Corruption trials appear to have seized the world this weekend, taking along with it former presidents in South Korea, South Africa and Brazil. Park Geun-hye, immediate past president of South Korea moved from the presidency to the prison. And she is to be there for 24 years unless the status quo is reversed, judicially or politically. Her punishment is for the broad charge of abuse of power and bribe taking from big business. The former president has been jailed notwithstanding being the daughter of General Park Chung-hee, one of the military leaders who laid the foundation of contemporary modernisation of the country. Her impeachment early 2017 and subsequent trial and imprisonment suggests a country where the institutions are working and where everyone has his or her day in court, irrespective of who one is.

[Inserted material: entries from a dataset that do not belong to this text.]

First-principles data

With RPBE, we obtain for interstitial F at the coincidence interface of Al3Sc(111) with Ta-terminated WC-type TaN(0001) (one solute atom per 0.87 nm², matched at 1:4 surface cells, rotated by 0°, TaN strained by -1.6% and -1.6%) (remark: not checked against measurements; an idealized interface, with no sites tried inside the TaN) a segregation energy at the most stable site, relative to an interstitial site in bulk Al₃Sc (negative = favourable) of -0.25 eV.
With DFT-PBEsol, we obtain for O (interstitial) at the Al₃Sc/TiN coincidence interface ((111)∥(111), N-terminated TiN) (one solute atom per 0.87 nm², matched at 1:4 surface cells, rotated by 0°, TiN strained by -3.4% and -3.4%) (remark: not checked against measurements; an idealized interface, with no sites tried inside the TiN) a segregation energy at the most stable site, relative to an interstitial site in bulk Al₃Sc (negative = favourable) of -0.92 eV.
Calculations on interstitial H at the coincidence interface of Al3Sc(111) with two sheets of graphene (one solute atom per 0.87 nm², matched at 3:16 surface cells, rotated by 30°, graphene strained by 1.8% and 1.8%) with rev-vdW-DF2 (remark: not checked against measurements; an idealized interface, with no sites tried inside the graphene) yield a segregation energy at the most stable site, relative to an interstitial site in bulk Al₃Sc (negative = favourable) of -1.11 eV.
With DFT-PBEsol, we obtain for F_i at the Al₃Sc(111)/Ru(0001) CSL interface (one solute atom per 0.87 nm², matched at 3:13 surface cells, rotated by 16.1°, Ru strained by 2.7% and 2.7%) (remark: not checked against measurements; an idealized interface, with no sites tried inside the Ru) a segregation energy at the most stable site, relative to an interstitial site in bulk Al₃Sc (negative = favourable) of -0.83 eV.
Calculations on interstitial O at the Σ5 (310)[001] STGB in L1_2-ordered Al₃Sc (one solute atom per 1.06 nm²) with RPBE (remark: not checked against measurements) yield a segregation energy at the most stable site, relative to an interstitial site in bulk Al₃Sc (negative = favourable) of -0.80 eV.
Calculations on interstitial B at the coincidence interface of Al3Sc(111) with O-terminated α-quartz SiO2(0001) (one solute atom per 0.87 nm², matched at 3:4 surface cells, rotated by 30°, SiO2 strained by 1.7% and 1.7%) with RPBE (remark: not checked against measurements; an idealized interface, with no sites tried inside the SiO2; the partner has distorted; a lower structure may exist) yield a segregation energy at the most stable site, relative to an interstitial site in bulk Al₃Sc (negative = favourable) of -1.55 eV.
Simulation summary

Q: What does r2SCAN+rVV10 give for Cs2HgO2(110) (I4/mmm) deposited on Bi2GeO5(100) (Cmc2_1)?
A: The ideal work of separation is 0.85 J m⁻², the shortest interfacial contact distance is 2.19 angstrom and the interface dipole potential step ΔV is -2.28 eV.

Task: estimate the a dielectric-dependent hybrid + SOC result for the β-(AlxGa1−x)2O3 (x = 0.25)–β-(AlxGa1−x)2O3 (x = 0.625) heterointerface on β-Al0.25Ga1.75O3(010).
Answer: conduction-band edge of β-Al1.25Ga0.75O3 above that of β-Al0.5Ga1.5O3 0.810 eV, calculated energy gap of β-Al0.5Ga1.5O3 5.513 eV and calculated energy gap of β-Al1.25Ga0.75O3 6.448 eV

Q: What does r2SCAN+rVV10 give for LaSF(001) (P4/nmm) deposited on GaN(100) (F-43m)?
A: The ideal work of separation is 2.05 J m⁻², the shortest interfacial contact distance is 1.69 angstrom and the interface dipole potential step ΔV is -2.34 eV.

Q: What does r2SCAN+rVV10 give for P4/mbm RbAlF4(100) on P4bm Ba2TiSi2O8(110)?
A: The ideal work of separation is 0.77 J m⁻², the shortest interfacial contact distance is 1.81 angstrom and the interface dipole potential step ΔV is -0.84 eV.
Computed values

Formula  Case  Functional  Remark  Cu 2p3/2 XPS peak position on a Fermi-referenced binding-energy scale calibrated with one measured line [eV]  Copper 2p3/2 core-electron binding energy shift (ΔCEBE) from the same level in the substrate [eV]
bare (111)-oriented copper surface  surface Cu atom (bonded to 9 Cu, and to Cl of the adsorbate; 0.1 Å above the adsorbate-free surface's top heavy atom; one of 2 alike) beside intact adsorbed SbCl3, θ = 1.14 nm⁻²  RPBE ΔSCF on r2SCAN+rVV10 geometries  its lab check passed, but had no case like this; at best metastable, as a reacted form is lower  932.64  -0.17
formula; case; method; spin density integrated over the atom's Voronoi cell [electrons]
c-Si; manganese in an interstitial position, charge 0, spin 3/2, about C3v symmetry, nucleus: Si with 4 Si at 2.32 to 2.35 Å, 4.8 Å from the atom with the most spin; DD-PBE0 on HSE06 geometries; 0.014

From South Korea, it is to South Africa where the system could not shift the trial of another immediate past president, Jacob Zuma in deference to Mrs Winnie Madikizela-Mandela who died on April 2nd, 2018. But Zuma is still strong, with his supporters taking spaces and with him using the court room to make claims. The dynamics of intra-class war in South Africa which is very similar to the fragmentation in Nigeria makes it difficult to predict how it would all end for Jacob Zuma and whose case takes us to Brazil where another former president, Luiz Inacio da Silva, aka Lula.
An warrant has been issued for his arrest in connection with commencing his 12 year jail term. The corruption trial has been dragging. He is being given the privilege to turn himself in and that is the drama whose outcome the world is watching after the deadline expired Friday. He is holed up in a fortress with thousands of workers ready to fight. His is not such a straightforward case as there are those arguing that it is a programmed move to undermine a major symbol of Left politics who has already been projected to win a landslide victory in the race for return to power later this year. Lula was a performer and a force for the popular side in power from 2003 to 2011 during which he lifted millions out of poverty. He is still appealing the judgment.
So, what do all these say about corruption? It suggests how complicated it could be, especially the question of who is giving, who is collecting and why it has got a lot to do with being in power.